Extract to read →
It was a full day, but we’re making ground!

— Rick

Day 42 – Franklin, Anderson & Allen County

Monday, April 30

Again another moving day for us. We  headed to Ottawa (Franklin County) and stopped at the Mug Shot coffee shop, had some coffee and an amazingly big cinnamon roll. Then we ate brunch and lunch at the Riverside Diner where we had a great Philly cheese steak. Great food!

From there we stopped by the Anderson County Review Newspaper in Garnett, and then headed to meet with the superintendent. We asked his opinions on arming teachers and he said that in his community they aren’t for it. He said he couldn’t see any of their teachers being armed. He  showed us their 3D printer that they use to print things students make on the computer. He does an excellent job at being involved by trying to make it to all the games for school.

We finished the day off in Iola (Allen County) at the newspaper and eating dinner at El Charro.

Great day overall back on the road!

— Rick

Day 40 – Riley and Geary County

Saturday, April 28

Today was Nate’s birthday and for Riley County we went fishing at Milford Lake, the largest lake in Kansas. Jason Hyman a longtime family friend and fishing guide at Milford took us out with some close friends. We spent the whole day on the lake. Milford has some of the best fishing!

For dinner, we went to The Cove which is in Geary County but sits on the lake. What a beautiful place to eat good food and enjoy Kansas’ outdoors.

We fished from morning to evening! Happy Birthday, Nate!

Work instruction A → Check each statement against the travel diary and answer yes or no, quoting the words that decide it: (i) the meal in Iola was eaten at El Charro; (ii) the superintendent said that his community is in favor of arming teachers; (iii) the fishing at Milford Lake took place on Sunday.
Work instruction B → According to the travel diary, what is the name of the longtime family friend and fishing guide who took the group out at Milford?

Available data →
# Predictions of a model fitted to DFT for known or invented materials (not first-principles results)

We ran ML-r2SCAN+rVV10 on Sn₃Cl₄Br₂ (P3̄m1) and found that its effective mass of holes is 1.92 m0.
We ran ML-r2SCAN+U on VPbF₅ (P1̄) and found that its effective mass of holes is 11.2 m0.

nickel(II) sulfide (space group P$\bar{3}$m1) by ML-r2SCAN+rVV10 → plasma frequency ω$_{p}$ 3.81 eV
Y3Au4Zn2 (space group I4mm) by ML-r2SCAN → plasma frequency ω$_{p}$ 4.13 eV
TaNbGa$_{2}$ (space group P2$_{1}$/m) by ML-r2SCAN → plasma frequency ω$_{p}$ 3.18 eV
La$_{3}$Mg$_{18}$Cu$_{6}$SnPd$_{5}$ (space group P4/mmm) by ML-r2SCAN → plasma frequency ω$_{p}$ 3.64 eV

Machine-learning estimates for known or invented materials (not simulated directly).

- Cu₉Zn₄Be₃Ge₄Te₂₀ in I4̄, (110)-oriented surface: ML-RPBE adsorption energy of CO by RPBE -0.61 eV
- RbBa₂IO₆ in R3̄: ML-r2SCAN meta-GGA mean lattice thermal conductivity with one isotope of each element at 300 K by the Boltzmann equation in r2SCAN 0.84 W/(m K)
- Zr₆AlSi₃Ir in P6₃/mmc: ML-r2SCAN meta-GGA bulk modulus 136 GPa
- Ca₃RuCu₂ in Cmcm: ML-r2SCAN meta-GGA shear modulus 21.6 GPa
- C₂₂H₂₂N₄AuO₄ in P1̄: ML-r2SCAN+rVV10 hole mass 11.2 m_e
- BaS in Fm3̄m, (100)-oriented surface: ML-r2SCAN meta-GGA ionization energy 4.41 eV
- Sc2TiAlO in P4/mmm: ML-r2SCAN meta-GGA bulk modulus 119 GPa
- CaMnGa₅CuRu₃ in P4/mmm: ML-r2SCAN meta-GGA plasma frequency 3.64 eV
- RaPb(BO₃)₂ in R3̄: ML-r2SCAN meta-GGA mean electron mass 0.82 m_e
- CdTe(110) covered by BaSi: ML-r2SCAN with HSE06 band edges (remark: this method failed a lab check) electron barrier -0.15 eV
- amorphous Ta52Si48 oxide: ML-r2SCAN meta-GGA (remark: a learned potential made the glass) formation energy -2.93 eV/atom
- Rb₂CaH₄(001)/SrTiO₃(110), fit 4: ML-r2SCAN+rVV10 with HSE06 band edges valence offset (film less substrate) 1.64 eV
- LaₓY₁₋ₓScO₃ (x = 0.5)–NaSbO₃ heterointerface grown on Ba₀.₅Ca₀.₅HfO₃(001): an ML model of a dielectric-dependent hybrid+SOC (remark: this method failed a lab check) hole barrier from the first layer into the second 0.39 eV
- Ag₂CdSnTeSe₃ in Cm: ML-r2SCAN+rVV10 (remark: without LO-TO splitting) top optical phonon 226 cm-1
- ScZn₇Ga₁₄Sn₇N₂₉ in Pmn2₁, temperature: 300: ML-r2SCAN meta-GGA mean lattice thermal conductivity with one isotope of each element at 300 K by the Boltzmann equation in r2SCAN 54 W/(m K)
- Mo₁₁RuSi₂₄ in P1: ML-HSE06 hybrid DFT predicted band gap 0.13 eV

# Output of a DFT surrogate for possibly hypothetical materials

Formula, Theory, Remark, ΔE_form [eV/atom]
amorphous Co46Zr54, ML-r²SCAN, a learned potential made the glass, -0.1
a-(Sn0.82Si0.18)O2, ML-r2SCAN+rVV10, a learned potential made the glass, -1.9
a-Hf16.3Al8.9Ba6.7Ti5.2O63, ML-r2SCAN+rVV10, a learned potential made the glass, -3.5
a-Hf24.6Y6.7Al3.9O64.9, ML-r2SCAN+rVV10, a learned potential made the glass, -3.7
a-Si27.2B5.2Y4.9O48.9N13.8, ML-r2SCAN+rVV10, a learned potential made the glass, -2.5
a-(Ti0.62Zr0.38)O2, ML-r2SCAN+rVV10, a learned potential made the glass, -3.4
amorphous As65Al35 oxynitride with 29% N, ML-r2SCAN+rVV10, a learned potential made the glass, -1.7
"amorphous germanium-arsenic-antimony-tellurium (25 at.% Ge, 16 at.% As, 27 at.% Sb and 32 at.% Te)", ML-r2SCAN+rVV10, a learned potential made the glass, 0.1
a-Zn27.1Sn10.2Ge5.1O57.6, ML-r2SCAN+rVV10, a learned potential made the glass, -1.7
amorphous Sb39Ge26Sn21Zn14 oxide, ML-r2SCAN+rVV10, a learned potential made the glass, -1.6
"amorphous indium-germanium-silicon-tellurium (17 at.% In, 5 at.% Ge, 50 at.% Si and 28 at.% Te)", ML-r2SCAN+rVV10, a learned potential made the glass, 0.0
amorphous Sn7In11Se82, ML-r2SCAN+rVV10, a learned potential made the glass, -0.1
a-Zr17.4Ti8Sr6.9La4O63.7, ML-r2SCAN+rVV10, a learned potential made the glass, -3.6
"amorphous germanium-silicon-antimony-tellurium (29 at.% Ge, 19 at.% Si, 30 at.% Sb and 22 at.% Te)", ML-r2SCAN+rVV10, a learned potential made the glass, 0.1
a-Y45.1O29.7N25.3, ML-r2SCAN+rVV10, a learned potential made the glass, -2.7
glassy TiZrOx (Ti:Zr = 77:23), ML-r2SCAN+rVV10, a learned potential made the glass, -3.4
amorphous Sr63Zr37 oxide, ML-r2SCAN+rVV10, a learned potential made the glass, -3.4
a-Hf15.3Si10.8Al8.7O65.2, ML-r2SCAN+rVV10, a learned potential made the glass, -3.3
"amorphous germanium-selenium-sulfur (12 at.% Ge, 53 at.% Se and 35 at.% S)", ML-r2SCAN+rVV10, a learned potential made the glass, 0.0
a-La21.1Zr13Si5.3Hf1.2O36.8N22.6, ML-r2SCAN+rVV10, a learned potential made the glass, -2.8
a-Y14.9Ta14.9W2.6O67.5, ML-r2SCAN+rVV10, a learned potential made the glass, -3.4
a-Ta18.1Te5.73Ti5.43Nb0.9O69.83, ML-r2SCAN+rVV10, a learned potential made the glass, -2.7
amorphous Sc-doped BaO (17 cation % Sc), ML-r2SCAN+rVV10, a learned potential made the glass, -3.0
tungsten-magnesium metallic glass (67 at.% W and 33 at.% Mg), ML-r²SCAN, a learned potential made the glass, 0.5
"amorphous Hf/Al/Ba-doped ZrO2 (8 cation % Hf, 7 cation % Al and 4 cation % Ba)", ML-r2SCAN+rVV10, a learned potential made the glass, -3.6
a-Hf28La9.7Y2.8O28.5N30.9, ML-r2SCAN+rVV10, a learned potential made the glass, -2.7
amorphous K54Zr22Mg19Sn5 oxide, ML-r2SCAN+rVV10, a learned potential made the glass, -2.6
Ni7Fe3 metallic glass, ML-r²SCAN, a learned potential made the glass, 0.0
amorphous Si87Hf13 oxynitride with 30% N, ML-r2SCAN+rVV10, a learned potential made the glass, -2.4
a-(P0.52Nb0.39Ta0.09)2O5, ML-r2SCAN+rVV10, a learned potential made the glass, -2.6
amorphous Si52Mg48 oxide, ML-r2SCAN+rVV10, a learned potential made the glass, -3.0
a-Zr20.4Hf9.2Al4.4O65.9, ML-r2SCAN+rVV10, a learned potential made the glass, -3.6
==
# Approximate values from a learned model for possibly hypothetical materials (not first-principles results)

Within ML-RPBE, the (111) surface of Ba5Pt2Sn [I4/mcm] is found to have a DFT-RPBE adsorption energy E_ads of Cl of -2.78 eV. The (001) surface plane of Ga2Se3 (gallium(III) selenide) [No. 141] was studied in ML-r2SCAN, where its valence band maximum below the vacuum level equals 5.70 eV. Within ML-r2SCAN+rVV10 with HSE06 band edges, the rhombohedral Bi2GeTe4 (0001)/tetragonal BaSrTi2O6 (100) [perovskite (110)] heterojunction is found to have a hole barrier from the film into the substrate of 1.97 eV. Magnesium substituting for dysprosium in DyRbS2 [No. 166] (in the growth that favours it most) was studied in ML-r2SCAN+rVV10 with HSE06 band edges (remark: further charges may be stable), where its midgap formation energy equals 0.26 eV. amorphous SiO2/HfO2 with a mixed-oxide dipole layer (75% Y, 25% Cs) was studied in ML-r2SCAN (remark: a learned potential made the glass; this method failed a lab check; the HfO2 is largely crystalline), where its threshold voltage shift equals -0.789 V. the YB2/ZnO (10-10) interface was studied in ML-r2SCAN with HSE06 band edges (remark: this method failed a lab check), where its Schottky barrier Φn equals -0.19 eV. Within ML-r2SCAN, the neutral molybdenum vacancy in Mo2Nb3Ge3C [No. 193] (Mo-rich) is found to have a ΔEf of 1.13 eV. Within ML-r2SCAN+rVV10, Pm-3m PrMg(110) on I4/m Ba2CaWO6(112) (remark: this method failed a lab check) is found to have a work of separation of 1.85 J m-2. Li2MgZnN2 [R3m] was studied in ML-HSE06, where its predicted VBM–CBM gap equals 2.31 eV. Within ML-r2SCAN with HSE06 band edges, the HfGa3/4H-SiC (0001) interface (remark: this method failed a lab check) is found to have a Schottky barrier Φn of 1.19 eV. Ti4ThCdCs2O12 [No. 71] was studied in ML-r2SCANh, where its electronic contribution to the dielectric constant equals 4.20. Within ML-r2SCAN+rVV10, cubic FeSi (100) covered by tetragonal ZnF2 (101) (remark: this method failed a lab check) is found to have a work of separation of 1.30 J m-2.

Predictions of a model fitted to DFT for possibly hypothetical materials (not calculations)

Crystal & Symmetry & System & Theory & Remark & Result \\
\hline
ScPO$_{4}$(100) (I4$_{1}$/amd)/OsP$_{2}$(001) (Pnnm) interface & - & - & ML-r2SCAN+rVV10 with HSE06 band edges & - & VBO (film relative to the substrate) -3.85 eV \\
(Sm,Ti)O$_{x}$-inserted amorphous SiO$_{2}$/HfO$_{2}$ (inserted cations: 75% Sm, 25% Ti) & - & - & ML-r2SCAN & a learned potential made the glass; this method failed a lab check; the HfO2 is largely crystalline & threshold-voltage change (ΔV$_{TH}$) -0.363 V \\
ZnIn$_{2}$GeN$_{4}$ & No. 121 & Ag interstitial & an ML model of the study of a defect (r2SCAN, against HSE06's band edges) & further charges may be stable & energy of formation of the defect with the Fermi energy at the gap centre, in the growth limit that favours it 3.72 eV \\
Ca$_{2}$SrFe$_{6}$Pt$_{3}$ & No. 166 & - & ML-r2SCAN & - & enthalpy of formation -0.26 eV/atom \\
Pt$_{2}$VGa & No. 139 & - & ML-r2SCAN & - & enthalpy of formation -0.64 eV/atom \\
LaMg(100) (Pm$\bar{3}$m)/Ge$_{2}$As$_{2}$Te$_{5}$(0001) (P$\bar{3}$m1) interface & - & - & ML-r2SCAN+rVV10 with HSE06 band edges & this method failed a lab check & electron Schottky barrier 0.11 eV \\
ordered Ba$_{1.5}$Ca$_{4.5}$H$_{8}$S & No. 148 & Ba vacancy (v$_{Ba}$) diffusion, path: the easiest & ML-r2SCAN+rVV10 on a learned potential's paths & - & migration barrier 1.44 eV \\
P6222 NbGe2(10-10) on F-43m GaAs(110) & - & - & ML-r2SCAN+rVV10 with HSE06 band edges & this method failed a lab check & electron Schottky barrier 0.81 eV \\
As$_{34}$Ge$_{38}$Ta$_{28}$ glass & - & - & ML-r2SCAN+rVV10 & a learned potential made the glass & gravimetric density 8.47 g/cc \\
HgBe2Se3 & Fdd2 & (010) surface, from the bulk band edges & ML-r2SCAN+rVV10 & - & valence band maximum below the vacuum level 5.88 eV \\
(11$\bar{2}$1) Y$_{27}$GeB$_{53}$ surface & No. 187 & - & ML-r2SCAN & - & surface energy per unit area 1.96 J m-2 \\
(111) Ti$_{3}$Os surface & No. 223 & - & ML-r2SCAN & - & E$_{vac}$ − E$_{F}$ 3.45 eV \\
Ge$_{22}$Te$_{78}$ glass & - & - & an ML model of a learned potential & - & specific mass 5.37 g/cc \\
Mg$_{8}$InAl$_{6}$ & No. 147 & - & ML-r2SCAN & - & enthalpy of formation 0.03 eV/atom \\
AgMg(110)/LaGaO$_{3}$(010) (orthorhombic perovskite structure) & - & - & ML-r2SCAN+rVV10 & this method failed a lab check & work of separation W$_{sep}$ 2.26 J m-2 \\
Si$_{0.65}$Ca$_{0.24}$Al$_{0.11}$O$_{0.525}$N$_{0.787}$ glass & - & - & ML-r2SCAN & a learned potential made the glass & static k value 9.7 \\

Written response A →
(i) Yes: "We finished the day off in Iola (Allen County) at the newspaper and eating dinner at El Charro."
(ii) No: "he said that in his community they aren’t for it"
(iii) No: "Saturday, April 28"

Written response B → Jason Hyman